Alan steps right in, saying: “She had to work. She had all these kids to support, and Andy practically left her with nothing.”
By then, her two oldest children were out starting families of their own. Marci, the second oldest at 43 with two grown children — including one serving with the U.S. Air Force in Kuwait — says her father’s death shaped her mother into the family rock.
“It just seemed like she tightened up the belt, white-knuckled it, and did what she had to do,” Marci said. “She was a very strict, independent lady, and I’ve become the same way because of her.”
Anna said, “She’s really intuitive when it comes to people. Of all my friends, she knew the good ones and the bad ones. She knew who was up to no good. But she’s also very open-minded and giving. She’s almost spiritual that way.”
Ollie was also the type of mom who, though strict — though not necessarily with the three youngest ones, says Marci, laughing — would take on all comers over her children.
Marci remembers a family picnic and softball game when she was a teenager in which she got into an argument with an adult from another family. Things got heated and “my mom tore out there onto the field and got right in her face. It was one of those moments you realize how much your mom cares about you.”
Alan, who has 14 adopted children, remembers calling home once after being arrested on a case of mistaken identity that was later dropped. “She said, ‘Let me talk to those guys down there.

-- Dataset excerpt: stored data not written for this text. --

First-principles data

Within HISS, the CoTi4(100) surface (space group #87) (3.5 Å film) is found to have a work function φ of 3.57 eV.
Within GGA-PBEsol, the PtRhMnMg(110) surface (space group #216) (6.5 Å film) is found to have a work function φ of 4.47 eV.
the AlCo2Zr2(100) surface (space group #127) (6.9 Å film) was studied in SOGGA, where its work function φ equals 3.53 eV.
Within GGA-PBEsol, a (10-10)-oriented film of ZnPtSr (about 12 Å thick (on the ordered crystal's own axes), with La for the outermost Sr) is found to have a work function φ of 2.61 eV.
the CoCr(001) surface (space group #51) (12.9 Å film) was studied in r²SCAN, where its work function φ equals 4.29 eV.
Within GGA-PBEsol, the (100) surface of Y3Ge2 (space group P4/mbm) (11.3 Å film) is found to have a work function φ of 3.12 eV.
Within LDA, the InRhY(10-10) surface (space group #189) (12.8 Å film) is found to have a work function φ of 3.07 eV.
Within GGA-PBEsol, the (100) surface of VMnGa (space group I4mm) (11.8 Å film) (remark: doubtful) is found to have a work function φ of 3.98 eV.
the Ni5Si(010) surface (space group #59) (10.9 Å film) was studied in WC, where its work function φ equals 4.27 eV.
A (0001) film of Ba (about 14 Å thick) was studied in r²SCAN, where its work function φ equals 2.40 eV.
Within GGA-PBEsol, a (001)-oriented film of PtIr (about 8 Å thick, with Ni for the outermost Ir) is found to have a work function φ of 5.27 eV.
the GaReSi(110) surface (space group #129) (6.7 Å film) was studied in mTASK, where its work function φ equals 3.80 eV.
Within r2SCAN+SOC, the Ga3RhSr(100) surface (space group #107) (8.7 Å film) is found to have a work function φ of 3.40 eV.
Within r2SCAN+rVV10, the Zn6Cu2Mn(001) surface (space group #12) (11.3 Å film) (remark: not the ground state) is found to have a work function φ of 4.45 eV.
Within r2SCAN+SOC, the PdScY(10-10) surface (space group #189) (6.1 Å film) is found to have a work function φ of 2.99 eV.
Within HSE, the Sn2InPd2RhY3(110) surface (space group #38) (5.3 Å film) is found to have a work function φ of 3.59 eV.
the IrFe2(001) surface (space group #12) (17.5 Å film) was studied in r²SCAN, where its work function φ equals 4.75 eV.
the MnZr2Hf3(100) surface (space group #65) (9.7 Å film) was studied in TM, where its work function φ equals 3.96 eV.
the In2Ir2Sr(100) surface (space group #129) (4.5 Å film) was studied in r²SCAN, where its work function φ equals 3.13 eV.
A two-dimensional crystal of Nb3S4 (space group #164) (2 layers) was studied in vdW-DF3-opt2, where its work function φ equals 5.89 eV.
Within GGA-PBEsol, the CuPtNb(11-20) surface (space group #187) (10.8 Å film) is found to have a work function φ of 4.79 eV.
Within HSE, the RuNiBaGe2(100) surface (space group #119) (8.1 Å film) is found to have a work function φ of 3.43 eV.
the phi-In2Ag(100) surface (6.8 Å film) was studied in vdW-DF-cx, where its work function φ equals 3.95 eV.
A (001)-oriented film of Mn6MoTi5 (about 12 Å thick ({110} on the underlying cubic axes), with Hf for the outermost Ti) was studied in r²SCAN (remark: doubtful), where its work function φ equals 3.88 eV.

Simulation summary

crystal  symmetry  case  theory  result
LaPtIn  P6̄2m, hexagonal  (101̄0) surface, 20.2 Å film  GGA-PBE  N(E) within ~0.2 eV of EF 0.763 states/eV per atom
Si₈CGe₇  Amm2, orthorhombic  antimony at the germanium position (Sb_Ge) (site 2 of 4), 7.14% Sb  GGA-PBE  N(E) within ~0.4 eV of EF 0.072 states/eV per atom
DFT results

When KNa2P [Fm-3m] is calculated with DFT-r2SCAN, the formation energy is -0.41 eV/atom.
When tetragonal Zn₃Ni₂Rh [#123] is calculated with DFT-PBEsol (remark: without LO-TO splitting), the highest zone-center phonon is 246 cm-1.
When a platinum-for-cobalt substitution (Pt_Co) (12-fold site) in hexagonal Al₅Co₂ [#194] (sublattice concentration 1/8) is calculated with TASK, the density of states within about 0.4 eV of the Fermi level is 0.234 states/eV per atom.
When neutral yttrium on the tin site (Y_Sn) in monoclinic SnY₄PTe₂ [#10] (32-atom simulation cell) is calculated with r2SCAN+SOC, the density of states within about 0.4 eV of the Fermi level is 0.406 states/eV per atom.
We ran DFT-PBEsol on a neutral vacancy on the carbon sublattice (V_C) (site 3 of 3) in rhombohedral Ti₃Zr₂C₅ [#166] (40-atom simulation cell) and found that its density of states within about 0.4 eV of the Fermi level is 0.214 states/eV per atom.
When RbK2Ag3C6 [C2/m] is calculated with DFT-PBEsol, the hole mass (harmonic mean over directions) is 0.981 m_e, the shear modulus (Hill average) is 15.71 GPa, the Young's modulus (Hill average) is 40.55 GPa, the highest zone-centre vibration of the computed cell is 1980 cm⁻¹, the energy of mixing from KAgC2 and RbAgC2 in the P4/mmm structure is 2.788 meV/atom and the Poisson's ratio (Hill average) is 0.291.
We ran DFT-HSE06 on a gold-for-rhodium substitution (Au_Rh) (site 4 of 4) in trigonal Pt₄Rh₇Ru [#164] (with 3.57% gold) and found that its density of states within about 0.4 eV of the Fermi level is 1.012 states/eV per atom.
When tetragonal Al₄GaInY₂ [#123] is calculated with AM05, the density of states within about 0.4 eV of the Fermi level is 0.349 states/eV per atom.
When a boron-for-nitrogen substitution (B_N) in hexagonal WN [#187] (sublattice concentration 1/18) is calculated with DFT-r2SCAN, the density of states within about 0.4 eV of the Fermi level is 0.465 states/eV per atom.
We ran r2SCAN+rVV10 on monoclinic In₃AlB₄Sb₆As₂ [#8] and found that its density of states within about 0.4 eV of the Fermi level is 0.121 states/eV per atom and its energy of mixing from In2B2Sb3As and Al2B2Sb3As in the P3m1 structure is 6.029 meV/atom.
We ran SG4 on Cl substituting for N (site 2 of 2) in Ta2N [P-31m] (1 in 9) and found that its density of states within about 0.4 eV of the Fermi level is 0.461 states/eV per atom.
When the (100) surface plane of orthorhombic Zn₃Hg₂Se₅ [#44] (d_slab = 8.2 Å) is calculated with DFT-HSE06, the calculated band gap is 2.05 eV.
When the (110) surface plane of monoclinic NbAlO₄ [#12] (d_slab = 7.2 Å) is calculated with DFT-PBEsol, the calculated smallest direct gap is 3.774 eV.
We ran DFT-PBEsol on the (101̄0) surface plane of hexagonal Ni₂BaGe [#194] (d_slab = 10.7 Å) and found that its calculated band gap is 0.00 eV.
When rhombohedral InCuO₃ [#160] is calculated with DFT-r2SCAN, the lattice constant a is 3.402 Å, the lattice constant c is 16.85 Å, the density is 6.675 g/cm³, the mean distance to the nearest neighbour is 1.928 Å and the shortest distance between two atoms is 1.836 Å.
When the (010) surface plane of monoclinic IrRb₄O₄ [#12] (d_slab = 6.5 Å) is calculated with DFT-PBEsol (remark: doubtful: two programs disagree under PBEsol), the largest spin moment on one atom is 1.236 μB.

Q: What does transition-state theory on HSE06-D3(BJ)//r2SCAN+rVV10 give for the reaction SiHCl3(g) → SiHCl2* + Cl* (dissociative adsorption) at neighbouring atoms of two dimers in one row (bare Si and bare Si) on Si(001)-(2×1) with all other surface sites capped by H (2.36 nm² surface cell) (remark: r2SCAN+rVV10 missed its lab check on barriers)?
A: The log10 of the rate constant of crossing the barrier in s⁻¹ (from the adsorbed state, 800 °C) is 10.5 and the log10 of the rate constant of crossing the barrier in s⁻¹ (from the adsorbed state, 1000 °C) is 10.8.

Task: estimate the transition-state theory on RPBE//r2SCAN+rVV10 result for the reaction H* + H* → H2(g) (recombinative desorption) at neighbouring atoms of two dimers in one row (Si-H and Ge-H) on H-covered Si<sub>0.5</sub>Ge<sub>0.5</sub>(001)-(2×1) under −2.0% epitaxial strain, commensurate with Si (2.36 nm² surface cell) (remark: r2SCAN+rVV10 missed its lab check on barriers; one random arrangement of the alloy).
Answer: log10 of the rate constant of crossing the barrier in s⁻¹ (400 °C) 1.5, log10 of the rate constant of crossing the barrier in s⁻¹ (600 °C) 4.5, log10 of the rate constant of crossing the barrier in s⁻¹ (800 °C) 6.3 and log10 of the rate constant of crossing the barrier in s⁻¹ (1000 °C) 7.6

Q: What does transition-state theory on HSE06-D3(BJ)//r2SCAN+rVV10 give for the reaction O-SiMe3* + H2O2 → O-SiMe2(OMe)* + H2O (oxidant's insertion; following O-H* + SiMe3(NMe2) → O-SiMe3* + HNMe2; the grafted Si is bonded to one O of the surface) on α-cristobalite SiO2(101) with 4.9 single silanols per nm² (1.63 nm² cell) (remark: not checked against measurements)?
A: The log10 of the rate constant of crossing the barrier in s⁻¹ (from the adsorbed state, 300 °C) is -4.5 and the log10 of the rate constant of crossing the barrier in s⁻¹ (from the adsorbed state, 400 °C) is -2.1.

Computed values

We ran r²SCAN on a zinc dopant on an aluminum site (site 7 of 7) in Ti5Al11 in P4mm, No. 99 (1-in-22 replacement) and found that its a-axis length is 3.908 Å, its length of lattice vector c is 16.37 Å, its average bond length at the dopant site (12 nearest neighbors) is 2.827 Å and its change in average atomic volume is -0.243 %.
When a zinc dopant on a zirconium site in Zr2Si in I4/mcm, No. 140 (1-in-16 replacement) is calculated with r²SCAN, the a-axis length is 6.610 Å, the length of lattice vector c is 5.273 Å, the average bond length at the dopant site (15 nearest neighbors) is 3.212 Å and the change in average atomic volume is -0.987 %.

DFT results

Calculations on a 2D slab of Bi$_2$Sb$_2$SeTe$_5$ (space group #6) (number of layers: 1) with PBE+D3(BJ) yield a formation energy per atom of -0.1 eV/atom.
With PBEsol, we obtain for a (1 0 0)-oriented Ag$_2$CuSn surface (space group #31) (6.9 Å thick) a surface energy σ of 0.9 J/m2.
With r2SCAN, we obtain for Hf$_2$NbTi$_2$C$_5$ (space group #44) a DOS within ~0.4 eV of E$_F$ of 0.195 states/eV per atom.
With PBE, we obtain for a (0 0 1)-oriented surface of Nb (niobium) (21.5 Å thick) a DOS within ~0.2 eV of E$_F$ of 1.347 states/eV per atom.
Calculations on Co substituting for Pt in Ti2Pt2SiGe (space group P-4m2) (1 in 8) with r2SCAN+rVV10 (remark: doubtful: the moment doesn't fit the electron count, so bands are partly filled on this k-mesh) yield a net spin magnetic moment per cell of 0.756 μ_B and a max. atomic spin moment m$_s$ of 0.102 μ_B.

You’re not a criminal.’”
“That’s my mom,” Alan said. “We can fight with each other all we want, but you better not get in the middle.”
“These kids will tell you I put the fear of God into them,” Ollie said, pausing before breaking into a laugh. “I punched out David once.” She looks at Alan, shaking a small fist. “I punched you out, too.”
The topic of discipline seems to be a never-ending source of amusement for the Armstrongs. Daughter Hollie, 40, says that when the children would get too rowdy in the family station wagon, Ollie would promise spankings all around when they got home.
“We’d try to be quiet so she’d forget,” said Hollie. “But then Billie Joe would always cry about it. Billie Joe could never keep his mouth shut.”
Whenever the topic switches to another member of the Armstrong clan, Ollie is off the sofa, grabbing a photo for visual effect. She picks up last year’s Christmas card showing Billie Joe’s two sons, explaining that their dad is also an assistant baseball coach. “That little one hit it over the fence,” she said. “Billie Joe called me the other day and said ‘Mom, you wouldn’t have believed it.’
“He’s a good dad. All my kids are good parents.”
The baseball coach, obviously, gets a lot of attention. But the Armstrong home sports less evidence of Billie Joe’s success with Green Day than your average 17-year-old fan — aside from the Green Day lunchbox in a corner. OK, and the gold record over the living room piano. And the Madison Square Garden poster in a bedroom.
OK … and the car in the garage.
“(When Green Day got big), he offered to buy me a new house,” Ollie said proudly. “I don’t want a new house.” She pauses, then points toward the garage. “But he keeps me well supplied in cars. He just gave me a Lexus.”
Which may or may not stick out in the suburban East Bay neighborhood — the inspiration for much of Green Day’s last record, the Grammy-winning “American Idiot.” Billie Joe gave her one of his Grammies, but she gave it back, not wanting it to be stolen.
Even more cherished is her copy of “Look for Love,” a single recorded by 5-year-old Billie Joe by the owners of nearby Fiatarone’s music store, whose owners “discovered” him when Ollie took him in for piano lessons. “‘New York, New York,’ you should’ve heard him sing that,” she said. Her smile gets bigger as she remembers what her son did after receiving his first big paycheck in 1995.
“When their first record came out, I was working at Ember’s, and he and his wife came and got me and said ‘You’ve got to come outside.’ I said I was working and he’d have to wait. Finally, I went out and there was a 1995 Acura in the parking lot with a red bow around it.
“He supports me. I don’t have to work. I get what I want. But I quit for a year and couldn’t stand it. I tried traveling. I go away, but I want to come home.”
Which won’t stop her from spending Mother’s Day at Disneyland with Hollie, Anna and five grandchildren. She has gone to award shows and met celebrities such as Wynona Ryder and Matthew Fox from “Lost,” although she admits often not knowing who they are until later. She sometimes receives visits from Green Day fans at the restaurant, including a kid who once came from New Jersey.
Nobody expects her to stop being at Ember’s any time soon.
“I don’t like being alone,” she said. “I’m getting used to it now, but I work. How long? Forever. As long as I can carry dishes. I’m healthy as hell. The only thing I worry about is if something happens to me. I’m afraid that’ll split (the family) up.”
Considering how many years she has spent keeping them glued together, that hardly seems likely.